Being "Home Fleet" we had accumulated six weeks leave plus two weeks for Christmas and on return from leave found that we had a new Captain of Marines, the previous one going to retirement.

The new Captain then arranged for the band (with some replacements) to have a break in the hutted camp at Fort Cumberland, Eastney. One day I found myself in charge of the band whilst the rest of the NCO's attended a meeting. Within days they were relieved to return to their barrack stanchion jobs at Deal. I found life much easier as the new Band Corporal was an old friend from our Isle of Man days. The Bandmaster was a pleasant person not known for tact, and in fact one of the classic stories of the Band Service is attributed to him.

RN Lieutenant:

"Bandmaster can your band play "In the Shadows"

Bandmaster F.F.

"My band can play in the ******g dark"
(We did prove it in the States)

We rejoined the ship on April 14th (missed the anniversary by one day) and sailed for Cardiff, Swansea, Fishguard and Liverpool, (for the Coronation). Then arrived at Portland where the Fleet was assembling prior to the Fleet Review.

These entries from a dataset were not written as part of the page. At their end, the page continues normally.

First-principles data

1. Pd2CuH2 in I4/mmm, element: Pd: a learned potential, harmonic, on a structure that the potential relaxed and DFT didn't MLIP-predicted lowest ω_opt(Γ) (< 0 if imaginary) 99 cm⁻¹, ω_max(Γ) (MLIP, no LO-TO splitting) 704 cm⁻¹, MLIP-predicted frequency of the softest cell-doubling mode (negative for an unstable mode) 59 cm⁻¹, imaginary soft-mode frequency from an ML potential (most negative value, 0 if none) 0 cm⁻¹, maximum phonon frequency (machine-learning potential) 737 cm⁻¹, MLIP-predicted mean phonon wavenumber 309 cm⁻¹
2. MgGa in Pm-3m: a learned potential, harmonic, on a structure that the potential relaxed and DFT didn't MLIP-predicted lowest ω_opt(Γ) (< 0 if imaginary) 200 cm⁻¹, ω_max(Γ) (MLIP, no LO-TO splitting) 200 cm⁻¹, MLIP-predicted frequency of the softest cell-doubling mode (negative for an unstable mode) -12 cm⁻¹, imaginary soft-mode frequency from an ML potential (most negative value, 0 if none) -13 cm⁻¹, maximum phonon frequency (machine-learning potential) 238 cm⁻¹
3. sodium tetrafluoroaluminate in Pnma: a learned potential, harmonic, on a structure that the potential relaxed and DFT didn't MLIP-predicted lowest ω_opt(Γ) (< 0 if imaginary) 62 cm⁻¹, ω_max(Γ) (MLIP, no LO-TO splitting) 740 cm⁻¹, MLIP-predicted frequency of the softest cell-doubling mode (negative for an unstable mode) 29 cm⁻¹, imaginary soft-mode frequency from an ML potential (most negative value, 0 if none) 0 cm⁻¹, maximum phonon frequency (machine-learning potential) 783 cm⁻¹, MLIP-predicted mean phonon wavenumber 334 cm⁻¹
4. RbCu3Se2 in R-3m, element: Cu: PET-OMAD, harmonic (on a structure that the potential relaxed and DFT didn't) MLIP-predicted lowest ω_opt(Γ) (< 0 if imaginary) 48 cm⁻¹, ω_max(Γ) (MLIP, no LO-TO splitting) 339 cm⁻¹, MLIP-predicted frequency of the softest cell-doubling mode (negative for an unstable mode) 30 cm⁻¹, imaginary soft-mode frequency from an ML potential (most negative value, 0 if none) 0 cm⁻¹, maximum phonon frequency (machine-learning potential) 343 cm⁻¹, MLIP-predicted mean phonon wavenumber 131 cm⁻¹
5. KAg2P4 in I4/mmm, element: K: a learned potential, harmonic, on a structure that the potential relaxed and DFT didn't MLIP-predicted lowest ω_opt(Γ) (< 0 if imaginary) 58 cm⁻¹, ω_max(Γ) (MLIP, no LO-TO splitting) 506 cm⁻¹, MLIP-predicted frequency of the softest cell-doubling mode (negative for an unstable mode) 46 cm⁻¹, imaginary soft-mode frequency from an ML potential (most negative value, 0 if none) 0 cm⁻¹, maximum phonon frequency (machine-learning potential) 506 cm⁻¹, MLIP-predicted mean phonon wavenumber 202 cm⁻¹
6. KCd4As3 in P4/mmm, element: K: PET-MAD, harmonic (on a structure that the potential relaxed and DFT didn't) MLIP-predicted lowest ω_opt(Γ) (< 0 if imaginary) 40 cm⁻¹, ω_max(Γ) (MLIP, no LO-TO splitting) 179 cm⁻¹, MLIP-predicted frequency of the softest cell-doubling mode (negative for an unstable mode) 9 cm⁻¹, imaginary soft-mode frequency from an ML potential (most negative value, 0 if none) 0 cm⁻¹, maximum phonon frequency (machine-learning potential) 191 cm⁻¹, MLIP-predicted mean phonon wavenumber 101 cm⁻¹
7. NaCa2N in P-3m1: a learned potential, harmonic, on a structure that the potential relaxed and DFT didn't MLIP-predicted lowest ω_opt(Γ) (< 0 if imaginary) 39 cm⁻¹, ω_max(Γ) (MLIP, no LO-TO splitting) 385 cm⁻¹, MLIP-predicted frequency of the softest cell-doubling mode (negative for an unstable mode) 18 cm⁻¹, imaginary soft-mode frequency from an ML potential (most negative value, 0 if none) 0 cm⁻¹, maximum phonon frequency (machine-learning potential) 473 cm⁻¹, MLIP-predicted mean phonon wavenumber 212 cm⁻¹
8. Mo4O11Br2 in C2: a learned potential, harmonic, on a structure that the potential relaxed and DFT didn't MLIP-predicted lowest ω_opt(Γ) (< 0 if imaginary) 39 cm⁻¹, ω_max(Γ) (MLIP, no LO-TO splitting) 963 cm⁻¹, MLIP-predicted frequency of the softest cell-doubling mode (negative for an unstable mode) -51 cm⁻¹, imaginary soft-mode frequency from an ML potential (most negative value, 0 if none) -51 cm⁻¹, maximum phonon frequency (machine-learning potential) 1051 cm⁻¹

At the Fleet Review in the Solent, each band after playing the National Anthem at colours played the National Anthem of a visiting navy. The Sheffield's Band drew the short straw and landed up playing the Brazilian National Anthem. This must be one of the longest anthems, as every ship in the fleet were obliged to wait for us to finish playing before the "carry on" was sounded.

This signaled the end of our commission on the "Sheffield" and on the 26th of June 1953, we returned to the RMSM at Deal.